Looks and sounds exciting, right? It is, but be sure to save often. Under Linux, it seems to crash pretty frequently even if you aren’t debugging. It also suffers from other minor issues like sometimes forgetting how to move components. Saving, closing the application, and reopening it seems to fix that. Plus, we assume they will squash bugs as they are reported. One of my major hangs was solved by removing the default (old) Arduino IDE and making sure the most recent was on the path. But the crashing was frequent and seemed more or less random. It seemed that I most often had crashes on Linux with occasional freezes but on Windows it would freeze but not totally crash.

Basic Operation

The basic operation is pretty much what you’d expect. The window is broadly divided into three panes. The leftmost pane shows, by default, a palette of components. You can use the vertical tab strip on the left to also pick a memory viewer, a property inspector, or a file explorer.

The central pane is where you can draw your circuit and it looks like a yellow piece of engineering paper with a grid. Along the top are file buttons that do things like save and load files.

You’ll see a similar row of buttons above the rightmost pane. This is a code editor and debugging window that can interface with the Arduino IDE. It looks like it can also interface with GCBasic for the PIC, although I didn’t try that.

You drag components from the left onto the circuit. Wiring isn’t a distinct operation. You just let the mouse float over the connection until the cursor makes a cross. Click and then drag to the connection point and click again. Sometimes the program forgets to make the cross cursor and then I’ve had to save and restart.

Most of the components are just what you think they are. There are some fun ones including a keypad, an LED matrix, text and graphic LCDs, and even stepper and servo motors. You’ll also find several logic functions, 7400-series ICs, and there are annotation tools like text and boxes at the very bottom. You can right click on a category and hide components you never want to see.

At the top, you can add a voltmeter, an ammeter, or an oscilloscope to your circuit. The oscilloscope isn’t that useful because it is small. What you really want to do is use a probe. This just shows the voltage at some point but you can right click on it and add the probe to the plotter which appears at the bottom of the screen. This is a much more useful scope option.

There are a few quirks with the components. The voltage source has a push button that defaults to off. You have to remember to turn it on or things won’t work well. The potentiometers were particularly frustrating. The videos of older versions show a nice little potentiometer knob and that appears on my Windows laptop, too. On Linux the potentiometer (and the oscilloscope controls) look like a little tiny joystick and it is very difficult to set a value. It is easier to right click and select properties and adjust the value there. Just note that the value won’t change until you leave the field.

Microcontroller Features

If that’s all there was to it, you’d be better off using any of a number of simulators that we’ve talked about before.

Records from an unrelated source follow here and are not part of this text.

Relaxed structures: LaNiO3

In LaNiO3, one Ni atom in 8 was replaced by Mg or Zn. All runs used one cell of 40 atoms, in which the atoms and the lattice relaxed.

Mg substituting for Ni in LaNiO3 (Imma), 1 in 8, spin-polarized, relaxed in r2SCAN:
{"group": "C2/m", "cell": {"a": 10.974, "b": 10.793, "c": 9.389, "beta": 125.51}, "sites": [["La", "4i", 0.1251, 0, 0.2504], ["La", "4i", 0.1272, 0.5, 0.2507], ["La", "8j", 0.1276, 0.2505, 0.7504], ["Mg", "2c", 0, 0, 0.5], ["Ni", "2d", 0, 0.5, 0.5], ["Ni", "4f", 0.25, 0.25, 0.5], ["Ni", "4g", 0, 0.2501, 0], ["Ni", "4i", 0.2498, 0.5, 0.9987], ["O", "4i", 0.0956, 0.5, 0.7552], ["O", "4i", 0.1016, 0, 0.7605], ["O", "8j", 0.0952, 0.2507, 0.2548], ["O", "8j", 0.1448, 0.3767, 0.0338], ["O", "8j", 0.1455, 0.123, 0.0362], ["O", "8j", 0.1461, 0.3731, 0.5359], ["O", "8j", 0.1462, 0.1293, 0.5307]]}

Mg substituting for Ni in LaNiO3 (Imma), 1 in 8, spin-polarized, relaxed in PBEsol (doubtful):
{"group": "C2/m", "cell": {"a": 10.941, "b": 10.715, "c": 9.291, "beta": 126.02}, "sites": [["La", "4i", 0.1226, 0, 0.25], ["La", "4i", 0.127, 0.5, 0.2498], ["La", "8j", 0.1273, 0.2508, 0.7505], ["Mg", "2c", 0, 0, 0.5], ["Ni", "2d", 0, 0.5, 0.5], ["Ni", "4f", 0.25, 0.25, 0.5], ["Ni", "4g", 0, 0.25, 0], ["Ni", "4i", 0.2493, 0.5, 0.9962], ["O", "4i", 0.0912, 0.5, 0.7488], ["O", "4i", 0.1053, 0, 0.7618], ["O", "8j", 0.0928, 0.2497, 0.2494], ["O", "8j", 0.1401, 0.3744, 0.0295], ["O", "8j", 0.1414, 0.1247, 0.0347], ["O", "8j", 0.1415, 0.3757, 0.5334], ["O", "8j", 0.1451, 0.1294, 0.5286]]}

Zn substituting for Ni in LaNiO3 (Imma), 1 in 8, spin-polarized, relaxed in r2SCAN:
{"group": "C2/m", "cell": {"a": 10.988, "b": 10.797, "c": 9.392, "beta": 125.52}, "sites": [["La", "4i", 0.1263, 0, 0.2511], ["La", "4i", 0.1266, 0.5, 0.2498], ["La", "8j", 0.1274, 0.2504, 0.7506], ["Ni", "2d", 0, 0.5, 0.5], ["Ni", "4f", 0.25, 0.25, 0.5], ["Ni", "4g", 0, 0.2498, 0], ["Ni", "4i", 0.2494, 0.5, 0.998], ["O", "4i", 0.0947, 0.5, 0.7541], ["O", "4i", 0.1002, 0, 0.7605], ["O", "8j", 0.095, 0.2502, 0.255], ["O", "8j", 0.1447, 0.3767, 0.0335], ["O", "8j", 0.146, 0.3729, 0.5361], ["O", "8j", 0.1461, 0.123, 0.0369], ["O", "8j", 0.1475, 0.129, 0.533], ["Zn", "2c", 0, 0, 0.5]]}

Zn substituting for Ni in LaNiO3 (Imma), 1 in 8, spin-polarized, relaxed in PBEsol (doubtful):
{"group": "C2/m", "cell": {"a": 10.957, "b": 10.718, "c": 9.296, "beta": 126.03}, "sites": [["La", "4i", 0.124, 0, 0.2507], ["La", "4i", 0.1261, 0.5, 0.2489], ["La", "8j", 0.1272, 0.2505, 0.7505], ["Ni", "2d", 0, 0.5, 0.5], ["Ni", "4f", 0.25, 0.25, 0.5], ["Ni", "4g", 0, 0.2498, 0], ["Ni", "4i", 0.249, 0.5, 0.9956], ["O", "4i", 0.0909, 0.5, 0.7482], ["O", "4i", 0.1035, 0, 0.7618], ["O", "8j", 0.0924, 0.2492, 0.2495], ["O", "8j", 0.14, 0.3745, 0.0296], ["O", "8j", 0.1414, 0.3753, 0.5334], ["O", "8j", 0.142, 0.1248, 0.0355], ["O", "8j", 0.1465, 0.129, 0.5312], ["Zn", "2c", 0, 0, 0.5]]}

But the big draw here is being able to plop a microcontroller down in your circuit. The system provides PIC and AVR CPUs that are supported by the simulator code it uses. There’s also four variants of Arduinos: the Uno, Nano, Duemilanove, and the Leonardo.

You can use the built-in Arduino IDE — just make sure you have the real Arduino software on your path and it is a recent version. Also, unlike the real IDE, it appears you must save your file before a download or debug will notice the changes. In other words, if you make a change and download, you’ll compile the code before the change if you didn’t save the file first. You don’t have to use the built-in IDE. You can simply right click on the processor and upload a hex file. Recent Arduino IDEs have an option to export a hex file, and that works with no problem.

When you have a CPU in your design, you can right click it and open a serial monitor port which shows virtual serial output at the bottom of the screen and lets you provide input.

The debugging mode is simple but works until it crashes. Even without debugging, there is an option to the left of the screen to watch memory locations and registers inside the CPU.

Overall, the Arduino simulation seemed to work quite well. Connecting to the Uno pins was a little challenging at certain scales and I accidentally wired to the wrong pin on more than one occasion. One thing I found odd is that you don’t need to wire the voltage to the Arduino. It is powered on even if you don’t connect it.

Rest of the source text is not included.